The "Standard of Ur" from ancient Mesopotamia
19 December 2007
I am Lion, hear me roar
As mentioned Tuesday, Julie at Virtual Journey nominated me for A Roar for Powerful Words award. I’m honored that she has found my writing strong and worthy of notice.
The award is also a meme. The recipient is to blog about what she or he thinks are three essentials for powerful, effective writing and nominate others who exemplify good writing.
I’ve read other Roar recipients’ lists of essentials and agreed with all of them. But for me, the most important essentials are more basic.
1. Powerful, effective writing has a purpose and accomplishes it. A piece of writing should make you think, or laugh, or cry, or take an action, or change your mind about an issue, or go to the computer and Google for more information. If I write an article about proper footwear for people with diabetes and no readers change their shoe-buying habits, I have failed, no matter how beautiful my prose or lyrical my sentences.
2. Powerful, effective writing uses the right word in the right place.
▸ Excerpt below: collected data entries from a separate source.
Computed values

gadolinium borate (GdBO3) (C2/c) was studied in HSE06, where its theoretical band gap equals 6.87 eV.

Within r2SCAN+rVV10, BCuHg2Se4 (I-42m) is found to have a bulk modulus of 69 GPa.

Within r²SCAN, the N2OTi6(0 1 3) surface (Pnnm) is found to have a surface energy of 2.65 J/m².

La2O5Sn (Pnma) was studied in HSE06, where its net moment equals 0.00 μB per atom.

Within Eliashberg theory (on r2SCAN's linear response, with PBEsol's spin-orbit correction), Pd3Te8 (R-3) is found to have a Sommerfeld coefficient γ in r2SCAN, with any correction for spin-orbit coupling of 20.22 mJ/(mol K²), a superconducting temperature by anisotropic Eliashberg theory in r2SCAN, with any correction for spin-orbit coupling of 2.3 K, an electron-phonon coupling λ of 0.64, a superconducting temperature by isotropic Eliashberg theory of 2.1 K, a spread of the superconducting gap over the Fermi surface in r2SCAN, with any correction for spin-orbit coupling of 46 % and a London penetration depth without defects in r2SCAN, with any correction for spin-orbit coupling of 60 nm.

Within r²SCAN, Co5Ru (Amm2) is found to have an energy of formation of 0.13 eV per atom.

Within r²SCAN, the CuAl2-type dichromium boride(3 1 0) surface (no spin) is found to have a surface energy of 4.03 J/m².

Within r²SCAN, antifluorite lithium oxide is found to have a lattice thermal conductivity along a at 300 K by the Boltzmann equation in r2SCAN of 22.40 W/(m K), a lattice thermal conductivity along b at 300 K by the Boltzmann equation in r2SCAN of 22.40 W/(m K), a lattice thermal conductivity along c at 300 K by the Boltzmann equation in r2SCAN of 22.40 W/(m K), a free path beyond which half of the heat is carried at 300 K by the Boltzmann equation in r2SCAN of 11.4 nm, a mean lattice thermal conductivity with one isotope of each element at 300 K by the Boltzmann equation in r2SCAN of 23.21 W/(m K) and a share of the heat-carrying phonons' scattering that is by four-phonon collisions at 300 K by the Boltzmann equation in r2SCAN of 10.6 %.

Ho2Pt5Si2 (P4/mmm) was studied in r²SCAN (remark: 4f moments left out), where its net moment equals 0.00 μB per atom.

CuNiSbS3 (P212121) was studied in phonons at Γ and the response to a field (r2SCAN+rVV10), where its static permittivity, as AMSET was given it equals 28.2 and its polar phonon's effective energy equals 16 meV.

delafossite copper aluminum oxide (R-3m) was studied in DD-RSH-CAM with spin-orbit coupling, where its theoretical excess of the least direct gap over the band gap by DD-RSH-CAM equals 0.89 eV.

Within r²SCAN, Ni5GaS (P4/mmm) is found to have a net moment of 0.00 μB per atom.

brannerite-type thorium titanate was studied in HSE06, where its net moment equals 0.00 μB per atom.

As2CaO6 (P-31m) was studied in HSE06, where its theoretical band gap equals 5.71 eV.

Fe3AlSi2 (P4/mmm) was studied in r²SCAN, where its density equals 6.60 g/cm³, its energy above competing phases equals 18 meV/atom, its cohesive energy equals 4.76 eV/atom and its states at Fermi level equals 0.52 per eV per atom.

Mg3Ga2S6 (R3) (temperature: 300, mass of: Mg, mass: 63.5) was studied in Boltzmann equation in r2SCAN, with Mg's mass set to 63.5, where its share of the lattice thermal conductivity that is tunnelling between modes at 300 K by the Boltzmann equation in r2SCAN, with one element's mass changed equals 2.08 %, its share of the heat-carrying phonons' scattering that is by four-phonon collisions at 300 K by the Boltzmann equation in r2SCAN, with one element's mass changed equals 9.7 %, its free path beyond which half of the heat is carried at 300 K by the Boltzmann equation in r2SCAN, with one element's mass changed equals 115.4 nm, its lattice thermal conductivity along a at 300 K by the Boltzmann equation in r2SCAN, with one element's mass changed equals 6.14 W/(m K), its lattice thermal conductivity along b at 300 K by the Boltzmann equation in r2SCAN, with one element's mass changed equals 6.14 W/(m K) and its lattice thermal conductivity along c at 300 K by the Boltzmann equation in r2SCAN, with one element's mass changed equals 6.11 W/(m K).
crystal & symmetry & case & theory & remark & result & measured \\
\hline
Te$_5$Se$_7$ & P1 & - & PBEsol & - & volume per atom 27.1 Å3/atom & - \\
ordered Sc$_{0.6}$Al$_{0.4}$N & I4/mmm & +1.12% shear strain between [110] and [001] & PBEsol & - & mean nearest-neighbour distance 2.112 Å; shortest N–neighbor distance in the first coordination shell 2.087 Å; distance from nitrogen to the furthest atom in its first coordination sphere 2.314 Å & - \\
GaN & Fmm2 & - & rev-vdW-DF2 & - & volume per atom 13.8 Å3/atom & GaN (P63mc): volume = 11.52 Å³/atom (diffraction) \\
CoMnFeS4 & Imma & - & WC & not the ground state; doubtful: it includes the strain energy of another functional's geometry & formation enthalpy -0.53 eV/atom & - \\
Ni$_2$Co$_3$Fe$_5$ & Cmmm & - & SevenNet-l3i5 (machine-learned potential) & - & compression modulus 233 GPa & - \\
Sb$_2$STe$_2$ & - & free-standing 2D crystal, +1.5% biaxial strain in its plane & HSE06 & - & calculated smallest valence-to-conduction band gap at the same k-point 1.160 eV & - \\
ordered MgS$_{0.75}$Te$_{0.25}$ & P3m1 & - & GW (G0W0@PBE) & - & calculated smallest valence-to-conduction band gap at the same k-point 2.769 eV & - \\
η2-CuAl & - & - & LDA & - & volume per atom 13.2 Å3/atom & volume = 14.03 Å³/atom (diffraction) \\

Computed values

| Compound | Space group | Theory | Volume-normalized absorption cross section of a small nanosphere in water (400–700 nm) [μm²/μm³] | Volume-normalized absorption cross section of a small nanosphere in water (700–1350 nm) [μm²/μm³] |
|---|---|---|---|---|
| BaSrPt8B2 | P6/mmm | r2SCAN | 16 | 4.5 |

DFT results

double perovskite cesium sodium yttrium chloride, Se atom occupying a Cl lattice site (Se(Cl)), 1 out of 24 by HISS (remark: doubtful: the run may have ended in a false, metastable or unconverged electronic or spin state) -> calculated width of the largest electronic gap close to E_F 4.510 eV, calculated E_LUMO − E_HOMO 0.000 eV
SiBiTe3, 2D sheet by LDA -> calculated width of the largest electronic gap close to E_F 1.275 eV, calculated E_LUMO − E_HOMO 1.275 eV
CdZn6S7 in R3m, P substituting for S (site 4 of 7), 1 in 21 by HSE -> calculated width of the largest electronic gap close to E_F 2.618 eV, calculated E_LUMO − E_HOMO 0.000 eV
LaCuCdAs2 in P3m1, no. 156, Zn atom occupying a Cu lattice site (Zn(Cu)), 1 out of 6 by r2SCAN-L -> calculated width of the largest electronic gap close to E_F 0.235 eV, calculated E_LUMO − E_HOMO 0.000 eV
ScAuOSe in P2_1, no. 4, neutral Se-on-Au antisite defect (Se(Au)) (2-fold site), 32 atoms per supercell by DD-RSH-CAM -> calculated width of the largest electronic gap close to E_F 1.155 eV, calculated E_LUMO − E_HOMO 0.575 eV, largest local magnetic moment (spin contribution) 0.223 μ_B
KLiMnCl6 in P312, no. 149, neutral O interstitial defect (O(i)), 27 atoms per supercell by HSE -> calculated width of the largest electronic gap close to E_F 1.257 eV, calculated E_LUMO − E_HOMO 0.000 eV, total magnetization of the cell 11 μ_B, largest local magnetic moment (spin contribution) 3.231 μ_B
kurgantaite SrCaH2B5O10Cl by r2SCAN+D4 -> calculated width of the largest electronic gap close to E_F 6.075 eV, calculated E_LUMO − E_HOMO 6.075 eV
ordered Mg0.5Hg0.25Zn0.25S in R3m, no. 160, Se atom occupying a S lattice site (Se(S)) (next to 4 Mg), 25% Se doping by GGA-PBEsol -> calculated width of the largest electronic gap close to E_F 1.036 eV, calculated E_LUMO − E_HOMO 1.036 eV
InBiO4 in P2/c, no. 13 by MVS -> calculated width of the largest electronic gap close to E_F 1.447 eV, calculated E_LUMO − E_HOMO 0.764 eV
LiCuIn2Se4 in I-42m, no. 121, neutral In-site vacancy (V(In)), 32 atoms per supercell by DD-PBE0 (remark: doubtful: the moment doesn't fit the electron count, so bands are partly filled on this k-mesh) -> calculated width of the largest electronic gap close to E_F 0.747 eV, calculated E_LUMO − E_HOMO 0.000 eV, total magnetization of the cell 1.25 μ_B, largest local magnetic moment (spin contribution) 0.148 μ_B [expt.: undoped LiCuIn2Se4 (alloy, I-42d): band gap = 1.5 eV]
zinc-blende beryllium telluride, Br atom occupying a Te lattice site (Br(Te)), 1 out of 27 by HSE -> calculated width of the largest electronic gap close to E_F 2.531 eV, calculated E_LUMO − E_HOMO 0.000 eV [expt.: undoped BeTe (F-43m): band gap = 2.8 eV (indirect)]
β-InSe in P63/mmc, Co substituting for Se, 6.25% Co by r2SCAN+rVV10 -> calculated width of the largest electronic gap close to E_F 0.502 eV, calculated E_LUMO − E_HOMO 0.000 eV [expt.: undoped InSe (P63/mmc): band gap = 1.34 eV (12 K, photoluminescence)]
CuGaBr4 in I-4 by DD-r2SCANH -> calculated width of the largest electronic gap close to E_F 4.880 eV, calculated E_LUMO − E_HOMO 4.880 eV
Cs3GaF6 in R-3, no. 148, S atom occupying a F lattice site (S(F)), 1 out of 24 by HSE -> calculated width of the largest electronic gap close to E_F 3.425 eV, calculated E_LUMO − E_HOMO 2.053 eV, total magnetization of the cell 1 μ_B, largest local magnetic moment (spin contribution) 0.653 μ_B
CsK2CoO2 in I4/mmm, no. 139 by HISS -> calculated width of the largest electronic gap close to E_F 2.979 eV, calculated E_LUMO − E_HOMO 2.979 eV, largest local magnetic moment (spin contribution) 1.849 μ_B
SrCaS2O8 in P-3m1 by r²SCAN -> calculated width of the largest electronic gap close to E_F 5.950 eV, calculated E_LUMO − E_HOMO 5.950 eV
TiZrSr2O6 (P4/mmm, no. 123); SevenNet-l3i5 (machine-learned potential); volume: 13.6 Å³ per atom
Hf2CaBaO6 (I-42m, no. 121); r2SCAN; volume: 13.7 Å³ per atom
ordered Al0.5In0.5Sb (P-4m2, no. 115); LDA; volume: 31.1 Å³ per atom
AlB5P6 (Amm2); PBE+D3(BJ); volume: 16.3 Å³ per atom
Ga4C (P-43m); PBE; volume: 16.8 Å³ per atom
In2GaAs3 (P3m1, no. 156); PBEsol+D3(BJ); volume: 25.7 Å³ per atom
ordered WS0.5Se1.5 (P3m1, no. 156); PBE+D3(BJ); volume: 19.2 Å³ per atom
PbCd2SeTe2 (Imm2), at 2 GPa; r2SCAN; volume: 35.1 Å³ per atom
We ran r2SCAN+rVV10 on a surface O atom (bonded to 3 Mo, and to Si of the adsorbate; 0.3 Å above the adsorbate-free surface's top heavy atom) beside reacted SiMe3Cl (split into C3H9Si (on O) and Cl (on Mo)) on Mo(110), with half a layer of O in threefold hollows (2×1) (coverage 0.89 per nm²) (remark: other products may be lower) and found that its smallest bonded O–Mo distance is 2.12 Å, its maximum bond distance r_max(O–Mo) is 2.25 Å and its surface–adsorbate O–Si bond length is 1.72 Å.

Calculated properties

orthorhombic BiInCsSb (Cmme) by r2SCAN+rVV10 → shear elastic modulus 10 GPa, Young's modulus 26 GPa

I believe a writer should have at hand at all times a dictionary (I have more than 20 dictionaries in my office, and I look up even common words to get a feel for their denotations, connotations, nuances, and etymologies) and a thesaurus (I like Rodale Press’s The Synonym Finder best) and use them frequently. Words are our weapons; we should be properly armed at all times.
3. Powerful, effective writing uses correct grammar, except when it shouldn’t. Nothing cripples an idea faster than to be expressed in a sentence rendered confusing, ambiguous, or impotent by poor grammar. Grammar rules are to writing as the proper temperature of the kiln is to clay. Strength and beauty result from knowing the limits and using them to one’s advantage.
4. I know I’m only supposed to list three items, but I feel strongly about another essential. Powerful, effective writing soars when it drops its deadwood. As a copyeditor, I see sentences weighted down by redundancy (“red in color,” “mentally assess”), filler (“very,” “due to the fact that” instead of “because,” “basically”), throat-clearing (“I’d like to start by saying . . .”), bureaucratese (“on a daily basis,” “utilize,” “impact” used as a verb), and adjectives piled willy-nilly on each other like apples in a basket (“new Murrieta Temecula Republican Assembly Gold Eagle member”). After I get the rest of my reference books unpacked, I will post on how to lighten leaden prose.
I pass on the award to three people:
•Steve Malley at Full Throttle and F**k It for his clear, concise, useful writing advice and examples
•Charles Gramlich at Razored Zen for the same reason
•Candice Proctor/C.S. Harris at Candy's Blog for her powerful posts that chronicle living in New Orleans after the flood
My Christmas/Hanukkuh/Eid/Kwanzaa/Winter Solstice wish for my blog readers is for them to go forth and ROAR!